Install the JF CLI and authenticate package managers with Artifactory using OAuth configured via the Coder external-auth feature.

JFrog OAuth

module "jfrog" {
  count          = data.coder_workspace.me.start_count
  source         = "registry.coder.com/coder/jfrog-oauth/coder"
  version        = "1.2.4"
  agent_id       = coder_agent.main.id
  jfrog_url      = "https://example.jfrog.io"
  username_field = "username" # If you are using GitHub to login to both Coder and Artifactory, use username_field = "username"

  package_managers = {
    npm    = ["npm", "@scoped:npm-scoped"]
    go     = ["go", "another-go-repo"]
    pypi   = ["pypi", "extra-index-pypi"]
    docker = ["example-docker-staging.jfrog.io", "example-docker-production.jfrog.io"]
    conda  = ["conda", "conda-local"]
    maven  = ["maven", "maven-local"]
  }

}

Note This module does not install npm, go, pip, etc but only configure them. You need to handle the installation of these tools yourself.

Prerequisites

This module is usable by JFrog self-hosted (on-premises) Artifactory as it requires configuring a custom integration. This integration benefits from Coder's external-auth feature and allows each user to authenticate with Artifactory using an OAuth flow and issues user-scoped tokens to each user. For configuration instructions, see this guide on the Coder documentation.

Username Handling

The module automatically extracts your JFrog username directly from the OAuth token's JWT payload. This preserves special characters like dots (.), hyphens (-), and accented characters that Coder normalizes in usernames.

Priority order:

  1. JWT extraction (default) - Extracts username from OAuth token, preserving special characters
  2. Fallback to username_field - If JWT extraction fails, uses Coder username or email

Examples

Configure the Python pip package manager to fetch packages from Artifactory while mapping the Coder email to the Artifactory username.

module "jfrog" {
  count          = data.coder_workspace.me.start_count
  source         = "registry.coder.com/coder/jfrog-oauth/coder"
  version        = "1.2.4"
  agent_id       = coder_agent.main.id
  jfrog_url      = "https://example.jfrog.io"
  username_field = "email"

  package_managers = {
    pypi = ["pypi"]
  }

}

You should now be able to install packages from Artifactory using both the jf pip and pip command.

jf pip install requests
pip install requests

Configure code-server with JFrog extension

The JFrog extension for VS Code allows you to interact with Artifactory from within the IDE.

module "jfrog" {
  count                 = data.coder_workspace.me.start_count
  source                = "registry.coder.com/coder/jfrog-oauth/coder"
  version               = "1.2.3"
  agent_id              = coder_agent.main.id
  jfrog_url             = "https://example.jfrog.io"
  username_field        = "username" # If you are using GitHub to login to both Coder and Artifactory, use username_field = "username"
  configure_code_server = true       # Add JFrog extension configuration for code-server
  package_managers = {
    npm  = ["npm"]
    go   = ["go"]
    pypi = ["pypi"]
  }

}

Using the access token in other terraform resources

JFrog Access token is also available as a terraform output.
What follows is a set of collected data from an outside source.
Relaxed structures from a DFT study of interstitial H near the interface of Si3N4 on Si(001)

They can include metastable forms and reference structures, such as a clean host or a free molecule. Learned potentials proposed many of the starting structures, and made any amorphous part.

A periodic cell (H19N72Si163, net moment 1 μB), relaxed in r2SCAN:
254
Lattice="11.5491 0 0 0 11.5491 0 0.5542 0.4135 28.1478" pbc="T T T"
N 6.859 3.529 0.027
Si 6.559 8.949 0.04
N 11.401 5.024 0.091
N 6.554 10.637 0.119
H 0.108 5.988 0.272
N 4.036 3.93 0.465
N 4.156 0.222 0.57
Si 9.712 0.456 0.796
Si 9.921 4.556 0.978
Si 9.715 8.467 0.971
Si 2.478 3.457 1.145
Si 5.639 3.797 1.214
Si 2.548 11.518 1.236
Si 2.813 7.723 1.327
Si 5.645 11.414 1.41
Si 5.209 7.832 1.544
Si 9.965 2.367 2.218
Si 2.124 5.662 2.345
Si 9.768 6.388 2.376
Si 5.884 5.807 2.508
Si 9.629 10.205 2.484
Si 5.991 1.916 2.577
Si 2.163 9.636 2.576
Si 2.265 1.803 2.706
Si 5.716 9.677 2.928
Si 8.034 2.16 3.726
Si 0.183 6.054 3.702
Si 0.199 2.146 3.789
Si 7.872 6.049 3.772
Si 0.098 9.882 3.768
Si 3.965 5.77 3.888
Si 7.823 9.847 3.954
Si 4.145 1.928 4.056
Si 3.84 9.733 4.219
Si 0.181 4.107 5.112
Si 7.928 4.078 5.118
Si 0.166 7.925 5.143
Si 0.163 0.222 5.196
Si 7.892 0.269 5.228
Si 7.851 7.885 5.243
Si 4.047 3.925 5.302
Si 3.949 7.699 5.319
Si 4.004 0.12 5.495
Si 9.827 4.058 6.519
Si 9.808 0.178 6.604
Si 2.063 4.029 6.564
Si 6.019 4.03 6.563
Si 2.021 7.846 6.614
Si 5.929 7.838 6.602
Si 9.808 7.859 6.555
Si 2.012 0.201 6.69
Si 6.011 0.185 6.688
Si 9.811 2.15 7.92
Si 9.812 5.948 7.939
Si 5.977 2.146 7.984
Si 2.039 2.152 7.987
Si 2.056 5.931 7.96
Si 5.967 5.931 7.961
Si 2.068 9.766 7.977
Si 5.972 9.755 7.978
Si 9.806 9.767 7.955
Si 7.909 2.149 9.322
Si 4.007 2.154 9.298
Si 7.886 5.948 9.314
Si 11.714 5.931 9.337
Si 4.009 5.956 9.29
Si 7.885 9.738 9.345
Si 4.019 9.774 9.309
Si 11.687 2.15 9.351
Si 11.718 9.744 9.354
Si 4.018 0.184 10.598
Si 7.894 0.182 10.61
Si 11.718 0.175 10.627
Si 3.999 4.07 10.685
Si 7.881 4.068 10.718
Si 11.719 4.062 10.743
Si 4.015 7.847 10.704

You can use it in other terraform resources. For example, you can use it to configure an Artifactory docker registry with the docker terraform provider.

provider "docker" {
  # ...
  registry_auth {
    address  = "https://example.jfrog.io/artifactory/api/docker/REPO-KEY"
    username = try(module.jfrog[0].username, "")
    password = try(module.jfrog[0].access_token, "")
  }
}

Here REPO_KEY is the name of docker repository in Artifactory.